• _Work required_: Set the records down again. Match every line exactly.

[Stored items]
SG4 run on Pt3W2MoNb6 (#71) (remark: doubtful: the cell and its end members may not have kept one structure) finished: energy of mixing ΔE_mix (reference states: Nb2MoPt and Nb2WPt, both in space group Fm-3m) = -1.045 meV/atom
DFT-PBEsol run on Pt3WMo2Nb6 (#71) (remark: doubtful: the cell and its end members may not have kept one structure) finished: energy of mixing ΔE_mix (reference states: Nb2MoPt and Nb2WPt, both in space group Fm-3m) = -2.152 meV/atom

| Crystal | Symmetry | Case | Theory | Calculated E$_g$^dir [eV] | measured |
|---|---|---|---|---|---|
| wurtzite-derived Mg$_2$SbN$_3$ | - | - | HSE12 | 3.157 | - |
| PdSeICl | P$\bar{1}$, triclinic | 2D form, 1 monolayer | rev-vdW-DF2 | 1.114 | - |
| ordered Mg$_{0.5}$Hg$_{0.25}$Zn$_{0.25}$Te(11$\bar{2}$0) slab | P3m1, trigonal | 6.7 Å thick | HSEsol | 2.579 | - |
| Sn$_2$MgAs$_2$(11$\bar{2}$0) slab | R$\bar{3}$m, rhombohedral | 4.0 Å thick | HSE06 | 0.397 | - |
| Ga2 S1 Se1 Te1 | Cm | (010) surface plane, 5.8 Å film | LDA | 1.675 | - |
| AuInTe2 | Pccm | sheet, 2 layers | HSE06+D3 | 2.310 | - |
| CdSnWO6 | P42nm | - | HSE06 | 3.684 | - |
| ordered CuIn$_{0.5}$Al$_{0.5}$Te$_2$ | I$\bar{4}$, tetragonal | - | r2SCAN+D4 | 1.001 | - |
| AgCl(100) slab | P4$_2$/mnm, tetragonal | 3.5 Å thick | LDA | 1.612 | bulk AgCl (Fm-3m): smallest direct gap = 5.15 eV (single crystal, direct transition at zone centre) |
| TlCsTeSe$_2$(010) slab | C2/m, monoclinic | 5.4 Å thick | HSE06 | 2.080 | - |
| PtSn$_2$Hf$_2$Se$_{10}$ | Cm, monoclinic | 2D form, 2 ML | HISS+SOC | 1.823 | - |
| ZnAg$_2$SiO$_4$(100) slab | I$\bar{4}$, tetragonal | 4.9 Å thick | r²SCAN | 2.292 | - |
DFT results

Compound & Space group & Functional & Volume-normalized absorption cross section of a small nanosphere in water (400–700 nm) [μm²/μm³] & Volume-normalized absorption cross section of a small nanosphere in water (700–1350 nm) [μm²/μm³] \\
\hline
tetragonal MgPdAu$_2$ & I$\bar{4}$m2 & DFT-r2SCAN & 23 & 4.2 \\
First-principles data

formula, symmetry, method, electronic DOS in a window of about ±0.4 eV centered on the Fermi energy [states/eV per atom]
trigonal MoTiCN, P3, HSE, 0.283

{"compound": "CsCrP2Se7", "space_group": "C2", "system": "-0.5% uniaxial strain along [100]", "method": "PBE0", "calculated band-gap energy [eV]": 2.9}
{"compound": "Si₂N₂O (disilicon dinitride oxide)", "space_group": "Cmc2₁, No. 36", "system": "(010) in-plane biaxial strain of +2.4%", "lab value": "unstrained Si2N2O (Cmc21): volume = 11.81 Å³/atom (diffraction)", "method": "DFT (PBE)", "V/N [Å³/atom]": 13}
{"compound": "SmMn₂Si₂", "space_group": "I4/mmm, No. 139", "system": "-3% equibiaxial strain in (001), other strain components zero", "method": "DFT-LDA", "magnetization M [μB per atom]": 1.7}
{"compound": "RhIrO₄", "space_group": "Cmmm, No. 65", "method": "DFT (PBEsol)", "bulk modulus K [GPa]": 280}
{"compound": "MoZr₂N₃", "space_group": "P3̄m1, No. 164", "method": "DFT (PBE)", "DOS within ~0.2 eV of EF [states/eV per atom]": 0.521}
{"compound": "Ga₂AlP₂As", "space_group": "P3m1, No. 156", "system": "(0001) in-plane biaxial strain of -2.4%", "method": "DFT (PBE)", "V/N [Å³/atom]": 21}
{"compound": "In₅P₄As", "space_group": "R3m, No. 160", "system": "+4.5% shear, axes [0001] and [11̄00]", "method": "r2SCAN meta-GGA", "calculated band-gap energy [eV]": 0.7}
{"compound": "CSi₇", "space_group": "Cm, No. 8", "method": "r2SCAN meta-GGA", "DOS within ~0.2 eV of EF [states/eV per atom]": 0.032}
{"compound": "In₆PAs₃Sb₂", "space_group": "P3m1, No. 156", "method": "PET-MAD-S 1.6 (machine-learned potential)", "formation energy from the elements [eV atom⁻¹]": -0.3}
{"compound": "HfSi₂O₆", "space_group": "C222, No. 21", "method": "DFT (PBE)", "V/N [Å³/atom]": 17}
{"compound": "α-tungsten trioxide", "space_group": "P4/nmm, No. 129", "method": "DFT (PBE)", "elastic stiffness constant C44 [GPa]": 56.74}
{"compound": "K₃Na₂Br₅", "space_group": "I4/mmm, No. 139", "method": "PET-MAD-S 1.6 (machine-learned potential)", "remark": "without LO-TO splitting", "highest Γ-point phonon frequency [cm-1]": 168}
Simulation summary

Crystal & Space group & Case & Functional & Calculated bandgap energy [eV] \\
\hline
InGa2Si & Pmmm & on the lattice of InGa2Al & HSE06 & 0.00 \\
K$_{2}$SrSiO$_{4}$ & I-42m & - & GW (G0W0@r2SCAN) & 5.50 \\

## BaHfS3 (space group P3m1)
PBE0@PBE results
computed minimum vertical band gap: 3.289 eV

## ScAlN2 (space group R3m), V(N) (q = 0) defect (next to 1 Al and 3 Sc), 28-atom cell, from the pure elements
DFT (LDA) results
energy of formation: 4.70 eV

## NbW3Se7S (space group Pm)
rev-vdW-DF2 results
remark: doubtful: the cell and its end members may not have kept one structure
NbW3Se8–NbW3S8 mixing energy (Pm endmembers as reference): 9.907 meV per atom

## Bi3SbSe3Te3, sheet
DFT-r2SCAN results
remark: doubtful: it includes the strain energy of another functional's geometry
formation energy from the elements: -0.27 eV atom⁻¹

## Hf (space group Fm-3m), (110) surface, 9.4 Å film
CHGNet 0.3.0 (machine-learned potential) results
surface formation energy: 1.51 J m-2

## NiBi2TiS6 (space group R3)
DFT-PBE results
remark: not the ground state
largest on-site spin moment: 1.111 Bohr magnetons

## PbSi4Ge5 (space group I-4m2), (100) surface, 6.1 Å film
AM05 results
remark: doubtful: the cells may differ in a second way, such as a distortion that only some of them made, so their differences needn't come from the stated change
density of states N(E) averaged over approximately E_F ± 0.2 eV: 0.279 states/eV per atom

## Mg3ZnO4 (space group Pm-3m)
optB88-vdW results
computed energy band gap: 2.39 eV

• _Solution_:
SG4 run on Pt3W2MoNb6 (#71) (remark: doubtful: the cell and its end members may not have kept one structure) finished: energy of mixing ΔE_mix (reference states: Nb2MoPt and Nb2WPt, both in space group Fm-3m) = -1.045 meV/atom
DFT-PBEsol run on Pt3WMo2Nb6 (#71) (remark: doubtful: the cell and its end members may not have kept one structure) finished: energy of mixing ΔE_mix (reference states: Nb2MoPt and Nb2WPt, both in space group Fm-3m) = -2.152 meV/atom

| Crystal | Symmetry | Case | Theory | Calculated E$_g$^dir [eV] | measured |
|---|---|---|---|---|---|
| wurtzite-derived Mg$_2$SbN$_3$ | - | - | HSE12 | 3.157 | - |
| PdSeICl | P$\bar{1}$, triclinic | 2D form, 1 monolayer | rev-vdW-DF2 | 1.114 | - |
| ordered Mg$_{0.5}$Hg$_{0.25}$Zn$_{0.25}$Te(11$\bar{2}$0) slab | P3m1, trigonal | 6.7 Å thick | HSEsol | 2.579 | - |
| Sn$_2$MgAs$_2$(11$\bar{2}$0) slab | R$\bar{3}$m, rhombohedral | 4.0 Å thick | HSE06 | 0.397 | - |
| Ga2 S1 Se1 Te1 | Cm | (010) surface plane, 5.8 Å film | LDA | 1.675 | - |
| AuInTe2 | Pccm | sheet, 2 layers | HSE06+D3 | 2.310 | - |
| CdSnWO6 | P42nm | - | HSE06 | 3.684 | - |
| ordered CuIn$_{0.5}$Al$_{0.5}$Te$_2$ | I$\bar{4}$, tetragonal | - | r2SCAN+D4 | 1.001 | - |
| AgCl(100) slab | P4$_2$/mnm, tetragonal | 3.5 Å thick | LDA | 1.612 | bulk AgCl (Fm-3m): smallest direct gap = 5.15 eV (single crystal, direct transition at zone centre) |
| TlCsTeSe$_2$(010) slab | C2/m, monoclinic | 5.4 Å thick | HSE06 | 2.080 | - |
| PtSn$_2$Hf$_2$Se$_{10}$ | Cm, monoclinic | 2D form, 2 ML | HISS+SOC | 1.823 | - |
| ZnAg$_2$SiO$_4$(100) slab | I$\bar{4}$, tetragonal | 4.9 Å thick | r²SCAN | 2.292 | - |
DFT results

Compound & Space group & Functional & Volume-normalized absorption cross section of a small nanosphere in water (400–700 nm) [μm²/μm³] & Volume-normalized absorption cross section of a small nanosphere in water (700–1350 nm) [μm²/μm³] \\
\hline
tetragonal MgPdAu$_2$ & I$\bar{4}$m2 & DFT-r2SCAN & 23 & 4.2 \\
First-principles data

formula, symmetry, method, electronic DOS in a window of about ±0.4 eV centered on the Fermi energy [states/eV per atom]
trigonal MoTiCN, P3, HSE, 0.283

{"compound": "CsCrP2Se7", "space_group": "C2", "system": "-0.5% uniaxial strain along [100]", "method": "PBE0", "calculated band-gap energy [eV]": 2.9}
{"compound": "Si₂N₂O (disilicon dinitride oxide)", "space_group": "Cmc2₁, No. 36", "system": "(010) in-plane biaxial strain of +2.4%", "lab value": "unstrained Si2N2O (Cmc21): volume = 11.81 Å³/atom (diffraction)", "method": "DFT (PBE)", "V/N [Å³/atom]": 13}
{"compound": "SmMn₂Si₂", "space_group": "I4/mmm, No. 139", "system": "-3% equibiaxial strain in (001), other strain components zero", "method": "DFT-LDA", "magnetization M [μB per atom]": 1.7}
{"compound": "RhIrO₄", "space_group": "Cmmm, No. 65", "method": "DFT (PBEsol)", "bulk modulus K [GPa]": 280}
{"compound": "MoZr₂N₃", "space_group": "P3̄m1, No. 164", "method": "DFT (PBE)", "DOS within ~0.2 eV of EF [states/eV per atom]": 0.521}
{"compound": "Ga₂AlP₂As", "space_group": "P3m1, No. 156", "system": "(0001) in-plane biaxial strain of -2.4%", "method": "DFT (PBE)", "V/N [Å³/atom]": 21}
{"compound": "In₅P₄As", "space_group": "R3m, No. 160", "system": "+4.5% shear, axes [0001] and [11̄00]", "method": "r2SCAN meta-GGA", "calculated band-gap energy [eV]": 0.7}
{"compound": "CSi₇", "space_group": "Cm, No. 8", "method": "r2SCAN meta-GGA", "DOS within ~0.2 eV of EF [states/eV per atom]": 0.032}
{"compound": "In₆PAs₃Sb₂", "space_group": "P3m1, No. 156", "method": "PET-MAD-S 1.6 (machine-learned potential)", "formation energy from the elements [eV atom⁻¹]": -0.3}
{"compound": "HfSi₂O₆", "space_group": "C222, No. 21", "method": "DFT (PBE)", "V/N [Å³/atom]": 17}
{"compound": "α-tungsten trioxide", "space_group": "P4/nmm, No. 129", "method": "DFT (PBE)", "elastic stiffness constant C44 [GPa]": 56.74}
{"compound": "K₃Na₂Br₅", "space_group": "I4/mmm, No. 139", "method": "PET-MAD-S 1.6 (machine-learned potential)", "remark": "without LO-TO splitting", "highest Γ-point phonon frequency [cm-1]": 168}
Simulation summary

Crystal & Space group & Case & Functional & Calculated bandgap energy [eV] \\
\hline
InGa2Si & Pmmm & on the lattice of InGa2Al & HSE06 & 0.00 \\
K$_{2}$SrSiO$_{4}$ & I-42m & - & GW (G0W0@r2SCAN) & 5.50 \\

## BaHfS3 (space group P3m1)
PBE0@PBE results
computed minimum vertical band gap: 3.289 eV

## ScAlN2 (space group R3m), V(N) (q = 0) defect (next to 1 Al and 3 Sc), 28-atom cell, from the pure elements
DFT (LDA) results
energy of formation: 4.70 eV

## NbW3Se7S (space group Pm)
rev-vdW-DF2 results
remark: doubtful: the cell and its end members may not have kept one structure
NbW3Se8–NbW3S8 mixing energy (Pm endmembers as reference): 9.907 meV per atom

## Bi3SbSe3Te3, sheet
DFT-r2SCAN results
remark: doubtful: it includes the strain energy of another functional's geometry
formation energy from the elements: -0.27 eV atom⁻¹

## Hf (space group Fm-3m), (110) surface, 9.4 Å film
CHGNet 0.3.0 (machine-learned potential) results
surface formation energy: 1.51 J m-2

## NiBi2TiS6 (space group R3)
DFT-PBE results
remark: not the ground state
largest on-site spin moment: 1.111 Bohr magnetons

## PbSi4Ge5 (space group I-4m2), (100) surface, 6.1 Å film
AM05 results
remark: doubtful: the cells may differ in a second way, such as a distortion that only some of them made, so their differences needn't come from the stated change
density of states N(E) averaged over approximately E_F ± 0.2 eV: 0.279 states/eV per atom

## Mg3ZnO4 (space group Pm-3m)
optB88-vdW results
computed energy band gap: 2.39 eV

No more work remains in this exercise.